As you can see, I’ve almost finished the implementation of a Ruby SINP client — I only got to finish SINP Negotiation.

SINP

SINP is a protocol based on HTTP(S) and XML that provides you with an identity on the web. You register a so called SINP Identity on a SINP Server of your choice. To address a certain identity, we use an email like notation: bas@w-nz.com is the SINP Identity of the user bas on the SINP Server w-nz.com.

The first big feature of SINP is authentication. If someone claims to be bram@w-nz.com, I can check that by asking w-nz.com to check it. I’ll redirect that guy to w-nz.com to let him be checked by his proclaimed SINP Server. If he really is bram@w-nz.com, he’ll have a nice session cookie for w-nz.com and w-nz.com will check that. After that w-nz.com will redirect him back and I’ll ask w-nz.com whether he succeeded.

One major application of this authentication is that someone who posts a blog comment as noud@w-nz.com, really is/are the same guy(s) that posted before as noud@w-nz.com, for they are allowed by w-nz.com.

The second big feature of SINP is that each identity comes bundled with a XML document, which can store information about the owner like his name, email address, date of birth, etc. The SINP Server stores this document. The identity owner, the guy who owns the identity, can pick an access policy for each little bit of information in this document. You might want to share your real address only to those who you’ve explicitly allowed. Everyone can see the parts of your document you’ve allowed everyone access to. This is the one for bas@w-nz.com.

To get specific parts instead of the whole thing, or get to stuff you’ve limited access to, one needs to use SINP Negotiation. To get some specific information from noud@w-nz.com, I ask w-nz.com for this specific information, in the form of a few xpaths. Along with the xpaths I can send my own SINP address, bas@w-nz.com. The server will respond on each request according to the access policy which the SINP Server has set. There are several possibilities:

  • Ok, the requested information will be included in the response.
  • Nope, you’re denied access to that.
  • Not found, that stuff isn’t in this document.
  • You’ll have to ask Noud. Basically you’ll have to redirect Noud to the server, where he will be authenticated and after that he can decide whether to allow you access to it, and you can try again lateron.
  • If you’re bas@w-nz.com, you can see it. You’ll have to authenticate, though. This is done via sinp authentication as described before.

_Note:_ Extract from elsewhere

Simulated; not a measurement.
{"formula": "Ca(BH4)2", "space_group": "Fddd", "property": "electronic permittivity and Born charges", "method": {"name": "HSE06 perturbation theory, with the ions held, on the structure from r²SCAN", "program": "dft", "known_error": "In our tests of HSE06 on 19 crystals without moments, the electronic permittivity was typically 2% from the measured one, and at worst 35% too low."}, "notes": ["The indices and the reflectance, at normal incidence, hold well below the gap and above the vibrations, and the polarisability is by Clausius and Mossotti's relation. A single permittivity is a mean over directions, and the single index and the reflectance follow from the mean electronic permittivity. The principal indices are listed lowest first, and the birefringence is their spread.", "Tensors have x along a and y in the plane of a and b, and a Born tensor is that of the atom at its site's listed position, with a row for each direction of the field. An element's sites are numbered in the structure's order.", "The structure's stability wasn't tested in HSE06.", "The remaining notes are on the crystal's structure and ground state.", "The gap in r²SCAN is typically 20 to 30% too narrow, by our tests."], "values": {"electronic_permittivity": 2.59, "refractive_index": 1.61, "principal_refractive_indices": [1.59, 1.613, 1.627], "birefringence": 0.037, "reflectance_below_the_gap": 0.055, "electronic_polarisability_Å3_per_formula_unit": 8.63, "electronic_permittivity_tensor": [[2.53, 0, 0], [0, 2.65, 0], [0, 0, 2.6]], "born_charges_e": [{"site": "Ca", "mean": 2.26, "tensor": [[2.07, 0, 0], [0, 2.42, 0], [0, 0, 2.28]]}, {"site": "B", "mean": 0.2, "tensor": [[0.21, -0.06, 0], [0.01, 0.21, 0], [0, 0, 0.19]]}, {"site": "H1", "mean": -0.34, "tensor": [[-0.42, -0.13, 0.16], [-0.14, -0.2, 0.01], [0.18, -0.02, -0.41]]}, {"site": "H2", "mean": -0.32, "tensor": [[-0.2, 0.19, -0.05], [0.11, -0.51, 0.2], [0, 0.19, -0.25]]}]}, "structure": {"origin_choice": 2, "cell": {"a": 7.356, "b": 8.741, "c": 12.969}, "sites": [["Ca", "8a", 0.125, 0.125, 0.125], ["B", "16g", 0.125, 0.125, 0.3487], ["H", "32h", 0.0118, 0.3779, 0.5449], ["H", "32h", 0.1109, 0.0125, 0.4031]], "relaxed_in": "r²SCAN", "starting_structure": "a calculated one from the Materials Project"}, "ground_state": {"method": "r²SCAN", "program": "dft", "energy_above_hull_meV_per_atom": 0, "magnetic_order": "none"}, "run_times": {"this_property": ["HSE06 single point (22 atoms, 16 k-points): 7 s on 16 vCPUs (Intel Xeon).", "HSE06 DFPT permittivity and Born charges with their ground state (22 atoms, 16 k-points, further k-points of its own for the field's response): 15 s on 16 vCPUs (AMD EPYC).", "Together these used 5.9 vCPU-minutes."]}}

Another big feature of SINP is versioning, which allows caching. The version of a specific bit of information is send back on each response in negotiation. In a negotation request, I can specify the current version I already have. In case that specific part of the document hasn’t updated, the SINP server will let me know, instead of sending the whole thing.

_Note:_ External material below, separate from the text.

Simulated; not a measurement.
{"formula": "Ti2MnIr", "space_group": "P4/mmm", "property": "Bader charges", "method": {"name": "r²SCAN, with Bader's analysis of the density", "program": "our DFT code", "known_error": "In our tests on over 100 crystals, our DFT code's and VASP's mean charges of an element differed by 0.01 e in the median, and by about 0.3 e at most, in perchlorates, where our DFT code's match a calculation with all the electrons."}, "notes": ["A Bader charge is not an oxidation state: in a salt it's usually smaller, and in an alloy it also counts how the atoms share the space.", "Our own script averages the atoms' charges, and gives any maximum of the density on a bond between two like atoms of a non-metal or metalloid to those atoms.", "Electrons between the atoms, as in an electride, count as an atom's unless the density has a maximum there.", "The values leave out spin–orbit coupling."], "structure": {"cell": {"a": 3.015, "c": 6.091}, "sites": [["Ti", "2g", 0, 0, 0.2338], ["Mn", "1c", 0.5, 0.5, 0], ["Ir", "1d", 0.5, 0.5, 0.5]], "relaxed_in": "r²SCAN", "starting_structure": "a calculated one from the Open Quantum Materials Database"}, "values": {"mean_charges_e": {"Ti": 1.37, "Mn": -1.06, "Ir": -1.68}, "mean_basin_volumes_Å3": {"Ti": 9.2, "Mn": 15.7, "Ir": 21.2}}, "ground_state": {"method": "r²SCAN", "program": "our DFT code", "energy_above_hull_meV_per_atom": 15, "magnetic_order": "none"}, "notes_on_the_results": {"notes": ["The remaining notes are on the crystal's structure and ground state.", "The crystal lies 15 meV per atom above another structure of this formula, one from the Materials Project in space group Fm-3m."]}, "run_times": {"this_property": ["Our DFT code, r²SCAN single point with Bader charges (4 atoms, 3,872 k-points): 24 s on 4 vCPUs (AMD EPYC)."]}}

One advantage of caching and negotation is that information can be kept synchronized with your document when it updates. A blog, on which you’ve posted a comment, might periodically check whether the information it retreived from your SINP document has changed. This can be done cheaply with negotiation and versioning.

SINP is easy to implement, it is quite simple. It also is portable, it uses widely supported technologies like XML and HTTP(S) as its base.

SINP is under development, but you can already (and really should) take a look to:

SINP is based on things I’ve seen floating around on the web, for instance Zef`s SPTP.

At the moment of writing we’re developing a PHP client, a Python client and continueing development of the PHP server. You’re welcome to participate!

We hope you like it, comments or any other forms of participation would be very welcome.

Bas, Bram and Noud.

First SINP draft

SINP is a set of protocols to transfer a profile/identity; to authenticate owners of identities and negotiate for restricted information in protocols. It’s designed to be simple, being based on HTTPS and XML.

You can find the first draft here.

Subversion repository: https://cvs.codeyard.net/svn/webid

Acknoledgements: it’s loosely based on other stuff that has been floating around the web, like Zef’s SPTP.

Comments would be appreciated.

Update: Photo’s are in of the presentation we’ve given about SINP last wednesday:

http://www.codeyard.net/fotos/capaward-1.php
Our presentation has got several penguin mascottes.

Safe web authentication

The major problem with security of web applications is that the client sends the login name and password in plain text if https isn’t available. A nasty person with access to the network could use ARP poisening alongside packet sniffing to acquire the login, which wouldn’t really be desirable.

I stumbled accross a very interesting piece javascript which implements the md5 hash algorithm: http://pajhome.org.uk/crypt/md5/.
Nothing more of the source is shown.